Glover understood the concern and stressed that this was “just a proposal,” and that “nothing [would] happen without resident consent.” Giornelli also noted that “the next challenge will be to find good, decent, safe housing off the East Lake Meadows site.” 39 He remained confident that the Foundation, the Housing Authority, and the tenants would “be able to work through this together.” 40
Over the next six months, the Housing Authority and the tenant association, with the guidance of Goldstein and Alexander, met weekly to work towards a redevelopment agreement. In the negotiations the residents’ main goal was to ensure that they had the right to live in whatever new facilities would be built. 41
“Great Step Forward”
Less than six months after Glover and Giornelli publicly revealed their contentious plan for redevelopment at East Lake Meadows, the tenant association and the Housing Authority signed a redevelopment cooperative agreement, outlining the timeline and details of East Lake’s demolition and redevelopment. Davis, Glover, and Giornelli were excited about the future redevelopment, and praised the effort and compromise that went into reaching an agreement.

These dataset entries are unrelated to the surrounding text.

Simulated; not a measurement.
{"formula": "CrBr3", "space_group": "R-3", "property": "the optical frequencies, with the atoms that move in each", "method": {"name": "lattice dynamics at Γ, starting from the crystal as relaxed in HSE06+D3", "program": "our DFT code", "run_in": "HSE06+D3", "as_run": ["Our DFT code calculated the vibrations at Γ by perturbation theory in HSE06+D3, for the relaxed crystal, in its magnetic order. The force constants come from a coarser k-mesh than usual, on which soft polar vibrations come out too soft."], "in_general": "The harmonic frequencies at the zone centre of the primitive cell are calculated in the ground state's own method and magnetic order, for a metal or an insulator. They leave out the longitudinal shift, anharmonicity and the rest of the zone, so they can't show that a crystal is stable. Against 15 or more crystals' measurements, r²SCAN's and HSE06's highest frequency was typically 2 or 3% off, more if soft. Our DFT code gives the force constants, or VASP the forces on displaced atoms, from which our own scripts take them. The scripts impose the crystal's symmetry and the acoustic sum rule, and find the modes.", "caveats": ["It is sometimes given in P3, a subgroup of this structure's R-3."]}, "notes": ["Our DFT code calculated the vibrations at Γ by perturbation theory in HSE06+D3, for the relaxed crystal, in its magnetic order. The force constants come from a coarser k-mesh than usual, on which soft polar vibrations come out too soft."], "caution": "Some of these results are doubtful; see the notes after them.", "structure": {"cell": {"a": 6.262, "c": 17.997}, "sites": [["Cr", "6c", 0, 0, 0.1664], ["Br", "18f", -0.0167, 0.3177, 0.0876]], "relaxed_in": "HSE06+D3", "starting_structure": "a measured one from the Crystallography Open Database"}, "values": {"lowest_optical_vibration_at_Γ_in_cm⁻¹": 76, "highest_vibration_at_Γ_without_the_longitudinal_shift_in_cm⁻¹": 319}, "notes_on_the_results": {"notes": ["Optical vibrations at Γ in cm⁻¹, each with the element that has the largest share of its kinetic energy: 76 (×2, 100% Br), 89 (97% Br), 111 (100% Br), 117 (×2, 96% Br), 122 (77% Br), 145 (×2, 86% Br), 155 (×2, 98% Br), 164 (×2, 100% Br), 188 (100% Br), 189 (100% Br), 249 (77% Cr), 267 (×2, 78% Cr), 289 (×2, 84% Cr), 319 (79% Cr). In a polar crystal these are the transverse frequencies.", "Each element's frequency in cm⁻¹, if one of its atoms moved in every primitive cell, all in step, with the other atoms held, as a root mean square over sites and directions: Cr 255 and Br 143. The root mean square of all the frequencies at Γ, with the three acoustic ones as zero, is 178 cm⁻¹."], "on_the_method": {"caveats": ["D3's coefficients change steeply with this crystal's size, which may have given it a false cell, energy, modulus or magnetic order."]}}, "run_times": {"this_calculation": ["Our DFT code, HSE06+D3 DFPT Γ-point phonons with their ground state (8 atoms, 25 k-points, spin-polarised): 10 min on 32 vCPUs (Intel Xeon)."]}}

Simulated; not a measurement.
{"formula": "NaBF4", "space_group": "Cmcm", "property": "relaxed structure and ground state", "method": {"name": "RPBE", "program": "dft", "in_general": "The crystal is relaxed with density functional theory in a plane-wave PAW code, using RPBE, a GGA functional, with spin. DFT starts from a learned potential's guess (PET-MAD or PET-OMat) where that lies near the starting structure, and from the starting structure too where the guess goes far. A few collinear magnetic orders are tried wherever a moment survives, and the relaxation keeps the starting symmetry unless such an order lowers it. All this is at 0 K, for perfectly ordered crystals, without zero-point energy, spin–orbit coupling, a Hubbard U or long-range dispersion forces."}, "values": {"volume_Å3_per_atom": 14.09, "density_g_per_cm3": 2.16, "formation_energy_eV_per_atom": -2.881, "band_gap_eV": 7.64, "least_direct_gap_eV": 7.78, "magnetic_order": "none"}, "structure": {"cell": {"a": 7.164, "b": 6.628, "c": 7.122}, "sites": [["Na", "4c", 0, 0.1581, 0.25], ["B", "4c", 0, 0.6693, 0.25], ["F", "8f", 0, 0.204, 0.588], ["F", "8g", 0.1615, 0.5452, 0.25]], "relaxed_in": "RPBE", "starting_structure": "a measured one from the Crystallography Open Database", "before_relaxation": {"space_group": "Cmcm", "cell": {"a": 6.837, "b": 6.262, "c": 6.792}, "sites": [["Na", "4c", 0, 0.1552, 0.25], ["B", "4c", 0, 0.6608, 0.25], ["F", "8f", 0, 0.208, 0.5846], ["F", "8g", 0.1644, 0.5312, 0.25]]}}, "measured": ["Measured at an unlisted temperature: a = 6.837 Å, b = 6.262 Å and c = 6.792 Å (Brunton, Acta Crystallographica B, 1968; COD 9007507). The relaxed volume is 16.3% larger. In the measured cell, the relaxed fractional coordinates put every atom within 0.09 Å of its measured place."], "notes_on_the_results": {"notes": ["Relaxed NaBF₄: space group Cmcm, 12 atoms in the primitive cell, 14.09 Å³ per atom, 2.16 g/cm³", "Neighbours: Na has 8 F at 2.43 to 2.81 Å. B has 4 F (2 at 1.42 and 2 at 1.43 Å). F1 has 1 B at 1.43 Å and 2 Na at 2.43 and 2.66 Å. F2 has 1 B at 1.42 Å and 2 Na at 2.54 and 2.81 Å.", "Formation energy: −2.881 eV per atom, from bcc Na (space group Im-3m), α-rhombohedral B (space group R-3m) and F₂ molecules.", "Magnetism: no moments survive from a start with parallel spins.", "Band gap (RPBE): 7.64 eV, indirect, from the zone-boundary point k = (1, 0, 0) to Γ. The least direct gap is 7.78 eV, at Γ. Here k is in the reciprocal axes of the conventional cell."]}, "run_times": {"this_calculation": ["RPBE single point, 2 runs (12 atoms): 6 s (216 k-points) and 7 s (72 k-points, spin-polarised) on 4 vCPUs (Intel Xeon).", "RPBE relaxation, 2 runs (12 atoms, 72 k-points): 7 s (2 steps) and 9 s (8 steps) on 4 vCPUs (Intel Xeon).", "RPBE single point with band energies, 2 runs (12 atoms, 72 k-points): 7 s (bands at 86 k-points) and 8 s (bands at 20 k-points) on 4 vCPUs (Intel Xeon).", "Together these used 2.9 vCPU-minutes."]}}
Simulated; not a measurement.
{"formula": "Si2ON2", "space_group": "Cmc2_1", "property": "relaxed structure and ground state", "method": {"name": "SCAN", "program": "VASP 6.6.1", "in_general": "The crystal is relaxed with density functional theory in VASP, a plane-wave PAW code, using SCAN, a meta-GGA functional, with spin. DFT starts from a learned potential's guess (PET-MAD or PET-OMat) where that lies near the starting structure, and from the starting structure too where the guess goes far. A few collinear magnetic orders are tried wherever a moment survives, and the relaxation keeps the starting symmetry unless such an order lowers it. All this is at 0 K, for perfectly ordered crystals, without zero-point energy, spin–orbit coupling, a Hubbard U or long-range dispersion forces. VASP gives the energies, forces and stresses, and our own optimiser moves the atoms and the cell, with the stress corrected for the finite cutoff."}, "structure": {"cell": {"a": 8.867, "b": 5.489, "c": 4.846}, "sites": [["Si", "8b", 0.1767, 0.1509, 0], ["O", "4a", 0, 0.2124, 0.0526], ["N", "8b", 0.2178, 0.1243, 0.655]], "relaxed_in": "SCAN", "starting_structure": "a measured one from the Crystallography Open Database", "before_relaxation": {"space_group": "Cmc2_1", "cell": {"a": 8.872, "b": 5.492, "c": 4.849}, "sites": [["Si", "8b", 0.1768, 0.1511, 0], ["O", "4a", 0, 0.2127, 0.0515], ["N", "8b", 0.219, 0.1229, 0.6548]]}}, "values": {"volume_Å3_per_atom": 11.79, "density_g_per_cm3": 2.82, "formation_energy_eV_per_atom": -1.845, "band_gap_eV": 5.62, "least_direct_gap_eV": 5.62, "magnetic_order": "none"}, "measured": ["Measured at an unlisted temperature: a = 8.872 Å, b = 5.492 Å and c = 4.849 Å (Sjöberg et al., Acta Crystallographica C, 1991; COD 2000185). The relaxed volume is 0.2% smaller. In the measured cell, the relaxed fractional coordinates put every atom within 0.02 Å of its measured place."], "notes_on_the_results": {"notes": ["Relaxed Si₂ON₂: space group Cmc2_1, 10 atoms in the primitive cell, 11.79 Å³ per atom, 2.82 g/cm³", "Neighbours: Si has 1 O at 1.62 Å and 3 N (2 at 1.72 and 1 at 1.73 Å) [SiON₃ tetrahedron]. O has 2 Si at 1.62 Å (150° apart). N has 3 Si (2 at 1.72 and 1 at 1.73 Å). The shortest Si–Si distance is 2.94 Å.", "Formation energy: −1.845 eV per atom, from Si (space group Fd-3m), O₂ molecules and N₂ molecules.", "Magnetism: no moments survive from a start with parallel spins.", "Band gap (SCAN): 5.62 eV, direct, at Γ."]}, "run_times": {"this_calculation": ["VASP, SCAN single point, 2 runs (10 atoms): 2.1 min (180 k-points) and 2.6 min (48 k-points, spin-polarised, light settings) on 4 vCPUs (AMD EPYC).", "The learned potential PET-OMat, finite-difference Hessian to precondition DFT's relaxation (10 atoms): 9 s on 4 vCPUs (AMD EPYC).", "VASP, SCAN relaxation (10 atoms, 48 k-points, 4 steps): 5.8 min on 4 vCPUs (AMD EPYC).", "VASP, SCAN single point with band energies (10 atoms, 96 k-points, bands at 104 k-points): 4.6 min on 4 vCPUs (AMD EPYC).", "Together these used 61 vCPU-minutes."]}}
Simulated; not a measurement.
{"formula": "BiAs3", "space_group": "Pmm2", "property": "plasma frequency and Fermi velocity", "method": {"name": "r²SCAN+rVV10", "program": "The DFT code and BoltzTraP2 26.3.1", "known_error": "In our tests on 28 metals, its plasma frequencies missed the measured ones by 13% in the median and were mostly too high, most of all in the magnets Fe and FeSn, at 1.7 and 2.6 times the measured."}, "notes": ["The sums over the Fermi surface are at 300 K, without spin–orbit coupling. The plasma frequency is Drude's, unscreened. All electrons are taken to have one mean free path λ, which isn't calculated. Correlations that make electrons heavier are left out."], "caution": "Some of these results are doubtful; see the notes after them.", "values": {"plasma_frequency_eV": 1.84, "rms_fermi_velocity_1e5_m_per_s": 5.95, "resistivity_times_mean_free_path_1e-16_ohm_m2": 95.0, "lowest_plasma_frequency_eV": 1.27, "highest_plasma_frequency_eV": 2.47, "resistivity_times_mean_free_path_along_best_axis_1e-16_ohm_m2": 58.4, "resistivity_times_mean_free_path_along_worst_axis_1e-16_ohm_m2": 160}, "structure": {"cell": {"a": 3.883, "b": 5.741, "c": 4.525}, "sites": [["Bi", "1a", 0, 0, 0], ["As", "1b", 0, 0.5, 0.1395], ["As", "1c", 0.5, 0, 0.5769], ["As", "1d", 0.5, 0.5, 0.4944]], "relaxed_in": "r²SCAN+rVV10", "starting_structure": "a calculated one from the Alexandria database"}, "ground_state": {"method": "r²SCAN+rVV10", "program": "dft", "energy_above_hull_meV_per_atom": 78, "magnetic_order": "none"}, "notes_on_the_results": {"notes": ["The plasma frequency is 2.47 eV along b, 1.55 along c and 1.27 along a, with a root mean square of 1.84. On their own k-mesh, these sums have 0.092 states per eV and atom at the Fermi level.", "The resistivity times λ is 58.4 × 10⁻¹⁶ Ω m² along b, 121 along c and 160 along a, with a harmonic mean of 95.0.", "These figures aren't quite converged: between the two densest k-meshes that were used, the lowest, the middle and the highest plasma frequency differ by 0.02, 0.00 and 0.12 eV, and their root mean square by 3%.", "A check of the slopes at some points suggests that the interpolation makes the plasma frequency about 4% too low.", "The remaining notes are on the crystal's structure and ground state.", "Another structure of this formula, one from Alexandria in space group R-3m, lies 50 meV per atom below the crystal."]}, "run_times": {"this_property": ["r²SCAN+rVV10 single point with band energies (4 atoms, 420 k-points, bands at 135 k-points): 12 s on 4 vCPUs (Intel Xeon).", "r²SCAN+rVV10 single point with band energies, 15 runs (4 atoms, 420 k-points): from 8 s (bands at 320 k-points) to 56 s (bands at 3,326 k-points) on 16 vCPUs, summing to 6.0 min.", "BoltzTraP2, band interpolation and Boltzmann transport, 4 runs (4 atoms): from 8 s (4 bands, 135 irreducible k-points) to 35 s (5 bands, 2,244 irreducible k-points) on 4 vCPUs (AMD EPYC), summing to 63 s.", "BoltzTraP2, band interpolation and Boltzmann transport, 2 runs (4 atoms, 5 bands): 1.9 min (6,045 irreducible k-points) and 21 min (16,632 irreducible k-points) on 32 vCPUs.", "Together these used 14 vCPU-hours."]}}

Davis noted that she “felt like we’re going somewhere,” and despite the “long, drawn-out process” thanked “God we made it.” Glover declared that the redeveloped Meadows was destined to be “the best community in the country and the world,” and Giornelli was happy to be celebrating “a project that’s redefining public housing in America.” Carter added to the praise, saying that the agreement was an important step forward in the process, but noted that much hard work had to be done before the redevelopment was complete. 42
The agreement between the Housing Authority and the tenant association was legally binding, and outlined how the Meadows could be transformed “with the highest probability of long term success.” 43 The Housing Authority agreed to replace all of the units at the Meadows and that 40 percent of those units would be on the site of the old Meadows. The other 60 percent would be a mixture of housing vouchers and newly constructed housing units elsewhere in the city. 44
The agreement also outlined the project’s three phases, which were intended to minimize the displacement of Meadows residents. This involved demolishing vacant buildings, building on vacant land, and constructing nearby off-site housing before tearing down any occupied units. The Housing Authority also agreed that any resident of the Meadows as of July 1, 1995 still in compliance with their lease would have a right to replacement housing at the end of the development. 45
The agreement also promised that the residents would have “significant involvement … in the planning and implementation phases” of the development. 46 The involvement of residents at every step of the process and the focus on minimizing displacement seemed promising to Meadows residents. In the following year, however, residents grew to believe that the promises laid out in the agreement were not being met, leaving them angry, disappointed, and unsure whether Glover and Cousins had ever had their best interests in mind.
“The Loud Voices of Incivility Now Reign”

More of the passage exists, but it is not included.